Lancaster University

ESRC Centre for Corpus Approaches to the Social Sciences (CASS) and University Centre for Computer Corpus Research on Language (UCREL)

Two important units in Lancaster University will contribute to the CLARIN-UK consortium.

The ESRC Centre for Corpus Approaches to Social Science is dedicated not simply to corpus linguistics, but to bringing these latest techniques in linguistic analysis to bear on a range of questions in the social sciences. Building on an initial five year investment by the Economic and Social Research Council (ESRC), CASS is committed to work for 15 years to train a new generation of social sciences researchers to use these techniques, and to facilitate the uptake of corpus techniques in the social sciences. In doing so, we intend to turn one UK success story – corpus linguistics – into another: corpus informed social sciences.

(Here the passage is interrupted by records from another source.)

Q: What does DD-r²SCAN give for W substituting for Hf complexed with a vacant Zr site in ordered Hf0.5Zr0.5O2 [No. 7] (an ordered alloy, in its lowest form at each charge) (remark: the supercell may bias an open shell's anisotropy; not checked against measurements)?
A: The strain derivative of the defect formation energy, dE_f/dε, for biaxial tension in the (001) plane, q = -3, EF at the VBM is -42 meV/% and the strain coefficient of the formation energy for uniaxial stress along [100], tension positive, charge state q = -3, EF = VBM is 41 meV/%.

Task: estimate the ωB97X-D3(BJ) result for gaseous Si(CH2SiMe3)Cl3⁻ (doublet, anion of: trichloro(trimethylsilylmethyl)silane).
Answer: r(Si-C) (center to ligand) 1.877 angstrom, smallest silicon–chlorine internuclear separation (central atom to ligand) 2.122 angstrom, longest Si–Cl distance from the central atom to a ligand 2.293 angstrom, smallest C-Si-Cl angle (at the central atom) 95 degrees, largest C-Si-Cl angle (at the central atom) 105 degrees and smallest Cl-Si-Cl angle (at the central atom) 99 degrees

Task: estimate the optB88-vdW//rev-vdW-DF2 result for the reaction Al(hfac)I2* → AlI2* + hfac* on Al-terminated θ-CuAl2(001) (hfac: hexafluoroacetylacetonate) (remark: the same calculation in rev-vdW-DF2 missed its lab check; an adsorbate has partly split).
Answer: Ea from the adsorbed reactant 0.67 eV

Task: estimate the r2SCAN meta-GGA result for an O atom (of a hydroxyl; neighbours In at 2.17 Å (which has 6 O), In at 2.21 Å (6 O), In at 2.63 Å (5 O); H at 0.972 Å; 0.97 Å from the defect) at an O vacancy holding two H (charge +2; as one H on metal and a hydroxyl; the missing O was bonded to 2 In, 1 Ga and 1 Zn; nearest metals Zn at 2.0 Å, Ga at 2.1 Å, In at 2.5 Å, In at 2.9 Å and Ga at 3.2 Å) in amorphous In-Ga-Zn oxide (In:Ga:Zn = 1:2:1) (remark: such values missed their lab check; a learned potential made the glass).
Answer: ¹⁷O quadrupole coupling C_Q (eQV_zz/h) -6.18 MHz and η (EFG) 0.22

Q: What does r2SCAN meta-GGA give for the 48 Ga atoms in amorphous Ga-Zn-O with Ga:Zn = 2:1 (defect-free, quenched sample 1) (remark: not checked against measurements; a learned potential made the glass)?
A: The average initial-state chemical shift in Ga 1s binding energy for the 37 sites that are 4-fold coordinated by oxygen, referenced to the mean over all gallium sites is 0.02 eV and the average initial-state chemical shift in Ga 1s binding energy for the 11 sites that are 5-fold coordinated by oxygen, referenced to the mean over all gallium sites is -0.07 eV.

Task: estimate the r²SCAN+rVV10 result for one Br atom on free-standing monolayer h-BN with a single B vacancy (remark: r2SCAN+rVV10 missed the one such barrier measured).
Answer: transition-state energy for permeation relative to the free atom 0.53 eV, energy relative to ½ Br2 (at the transition state for passing through) 1.68 eV and energy relative to an adatom on the pristine sheet (at the transition state for passing through) 1.05 eV

Q: What does scalar-relativistic r²SCAN give for the Ne–La pair (neutral atoms, isolated) (lowest electronic state found, relative to the separate atoms) (remark: not checked against measurements; r2SCAN's free La atom has a configuration that isn't the lowest in CCSD(T))?
A: The pair interaction energy at an interatomic distance of 0.9 Å is 138.5 eV, the pair interaction energy at an interatomic distance of 1 Å is 87.35 eV, the pair interaction energy at an interatomic distance of 1.1 Å is 57.23 eV, the pair interaction energy at an interatomic distance of 1.2 Å is 38.87 eV, the pair interaction energy at an interatomic distance of 1.3 Å is 27.04 eV and the pair interaction energy at an interatomic distance of 1.4 Å is 18.97 eV.

Task: estimate the ωB97M-V//ωB97X-D3(BJ) result for the gas-phase ligand exchange Ni(acac)2 + BH3 → NiH(acac) + BH2OC(CH3)(CHC(CH3)(O)) (acac: acetylacetonate) (remark: not checked against measurements; a ground state's spin is unsure).
Answer: ΔrH(298 K) -7.0 kJ/mol, ΔG of reaction at 100 °C and 1 bar -16.4 kJ/mol, ΔG of reaction at 200 °C and 1 bar -19.8 kJ/mol, ΔG of reaction at 300 °C and 1 bar -23.3 kJ/mol and ΔG of reaction at 400 °C and 1 bar -26.9 kJ/mol

Task: estimate the r²SCAN+rVV10 result for one Mo adatom on 0.25 ML I/Cu(100) (remark: the added element's arrangement is assumed).
Answer: adatom–Cu bond length (shortest) at the lowest-barrier diffusion transition state 2.49 angstrom, adatom height at the transition state of the easiest hop, relative to the clean surface's outermost atom 0.10 angstrom, atoms-in-molecules (AIM) charge at the saddle point of the minimum-barrier hop 0.68 e and abs(μ_spin) on the adatom (Hirshfeld, easiest-hop saddle) 3.60 Bohr magnetons

Q: What does ωB97M-V//ωB97X-D3(BJ) give for the gas-phase dissociation GaH(NMe3)⁺ → Ga(NMe3)⁺ + H (remark: not checked against measurements)?
A: The D(0 K) is 0.88 eV.

Q: What does PBE0-D3(BJ) give for the gas-phase reaction InMe3(NH2Me) → InMe3 + MeNH2?
A: The In-L bond length in the reactant (L = leaving ligand, bound through N) is 2.411 angstrom, the total Mayer-Wiberg bond order to the leaving ligand is 0.33, the relaxed force constant of the bond that breaks is 59 N/m, the sum of Bader atomic charges over the leaving ligand in the reactant is 0.09 e and the non-ZPE-corrected dissociation energy to fragments in their unrelaxed geometries is 84 kJ/mol.

Q: What does r²SCAN+rVV10 give for SiMe3(OMe) adsorbed on bare anatase TiO2(101) (coverage 0.86 per nm², intact)?
A: The E_def,surf is 0.23 eV, the distortion energy of the adsorbate, E_dist,ads is 0.23 eV, the interaction energy between the deformed adsorbate and the deformed surface is -1.59 eV and the change in nonlocal dispersion energy on adsorption is -0.45 eV.

Q: What does RPBE on rescaled r²SCAN geometries give for a free-standing 0.85 nm diameter [2-1-10] nanowire of WC [P-6m2] (16 atoms per repeat, as W8C8) (remark: not checked against measurements)?
A: The excess energy with respect to bulk at 0 K is 1.135 eV/atom and the excess energy per unit nominal surface area at 0 K is 3.67 J/m².

Task: estimate the harmonic transition-state theory on optB88-vdW//rev-vdW-DF2 result for the step Ta(CH3)3Cl2* + Al* → Ta(CH3)3Cl* + AlCl* on Al3Ta(110) with Al termination (remark: the same calculation in rev-vdW-DF2 missed its lab check on barriers; the path may rise further; only an estimate, as no saddle converged).
Answer: common logarithm of the rate constant of the back reaction in s⁻¹ per site, at 300 °C and unit coverages 0.8

Q: What does rev-vdW-DF2//r²SCAN+rVV10 give for the ligand transfer F* + AlCl(CH3)2 → CH3* + AlFCl(CH3), which hands CH3 to a top Zr atom (originally bonded to 6 F; already with 2 CH3 in place of as many F) on β-ZrF4(100) (1.54 nm² cell) (remark: not checked against measurements; the ligand ends on another atom)?
A: The overall reaction energy, separated reactants to separated products is 1.20 eV and the energy of the desorbed gaseous product relative to its adsorbed state is 0.57 eV.

Q: What does rev-vdW-DF2 give for Al in place of one Mo atom 1.5 Å below the Si-terminated Mo3Si(110) surface (remark: this method missed its lab check on pure metals)?
A: The substitutional energy of Al at the Mo site (μ_Al and μ_Mo from the pure solids) is 0.53 eV and the E_segr from a like site at 4.1 Å depth to this site (negative if exothermic) is -0.21 eV.

Task: estimate the GGA-PBEsol result for ScNiSi3 [No. 65] (r2SCAN structure, axes c < a < b).
Answer: (ρ₀λ)_a, constant mean free path 14.5 ×10⁻¹⁶ Ω m², product of bulk resistivity and electron mean free path for current along b, with constant mean free path 44.2 ×10⁻¹⁶ Ω m², c-axis ρ₀λ figure of merit in the constant-mean-free-path approximation 15.2 ×10⁻¹⁶ Ω m² and ρλ product (constant mean free path, from the direction-averaged conductivity) 19.0 ×10⁻¹⁶ Ω m²

Q: What does GGA-PBEsol give for the Σ3 (110) twist grain boundary in rock-salt TiN (remark: not checked against measurements)?
A: The interfacial energy of the grain boundary is 2.748 J/m².

Task: estimate the RPBE//r²SCAN+rVV10 result for the ligand transfer F* + AlCl(CH3)2 → CH3* + AlFCl(CH3), which hands CH3 to a top Al atom (originally bonded to 4 F and 2 O) on amorphous AlOF (1.39 nm² cell) (remark: not checked against measurements; one site of one small amorphous model; other bonds change too; the starting site has a lower form).
Answer: binding energy of the reactant on the surface before reaction (negative if bound) -1.09 eV

Q: What does ωB97M-V//ωB97X-D3(BJ) give for the gas-phase ion-pair formation e⁻ + SiMe3(nPr) → SiMe3⁺ + nPr⁻ + e⁻ (remark: not checked against measurements)?
A: The 0 K thermochemical limit for the reaction is 9.99 eV.

Task: estimate the RPBE + defect scattering theory result for interstitial Cl in Mo [Im-3m].
Answer: residual resistivity increase per at.% of defects, dilute limit 12.1 μΩ cm per at.%

Task: estimate the HSE06 + Boltzmann transport with a constant mean free path result for Y3NiAl3Ge2 [P-62m] (r2SCAN structure) (remark: the same calculation in r2SCAN missed its lab check).
Answer: Hall carrier density at 295 K from the absolute value of the average Hall coefficient 18.7 ×10²² cm⁻³ and μH/λ at 295 K (mean free path λ in nm) 0.150 cm²/Vs

Q: What does CCSD(T)//PBE0-D3(BJ) give for the gas-phase reaction InH3(PMe3) → InH3 + PMe3?
A: The bond dissociation enthalpy at 298 K is 82.3 kJ/mol.

Task: estimate the transition-state theory on ωB97M-V//r²SCAN+rVV10 result for the reaction [C7H5O2]* + Ru(tmm)(CO)3 → [C7H5O2]Ru(tmm)(CO)2* + CO (Ru(tmm)(CO)3 = tricarbonyl(trimethylenemethane)ruthenium) at a full inhibitor layer of benzoic acid (bound by PhCOOH + NH2* → C7H5O2* + NH3; 4.3 per nm²) on a-Si3N4 surface bearing 4.3 NH2 groups and 4.3 NH groups per nm² (1.16 nm² cell, gas at 10 Pa) (remark: not checked against measurements; from a constrained structure, not a true saddle; its edge-sharing tetrahedra may be unusually reactive; one patch of a glass that a learned potential made; the final products' energy is unknown; the slab has a lower form; with estimated vibrations).
Answer: log10 of the net rate per site in s⁻¹ at 150 °C, ignoring competing reactions -58.6, log10 of the net rate per site in s⁻¹ at 250 °C, ignoring competing reactions -47.4 and log10 of the net rate per site in s⁻¹ at 350 °C, ignoring competing reactions -39.8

The University Centre for Computer Corpus Research on Language (UCREL) specializes in the automatic or computer-aided analysis of large bodies of naturally-occurring language ('corpora'), and has a record of achievement of more than forty years as pioneers in this field. UCREL's work focusses on modern English, early modern English, modern foreign languages, minority, endangered, and ancient languages. It develops new methods and applies them to a range of real-world scenarios including online child protection, the language of extremism, understanding the quality of financial disclosures, metaphor in end-of-life care and early detection of dementia through combining data and text mining.

Key resources:

  • BNCweb online service
  • CQPweb online service
  • CLAWS part-of-speech tagger for English
  • VARD variant detector for historical texts in English
  • WMATRIX online service
  • Training and knowledge sharing in corpus informed social sciences

Lancaster University was a founding member of the CLARIN-UK consortium in 2015.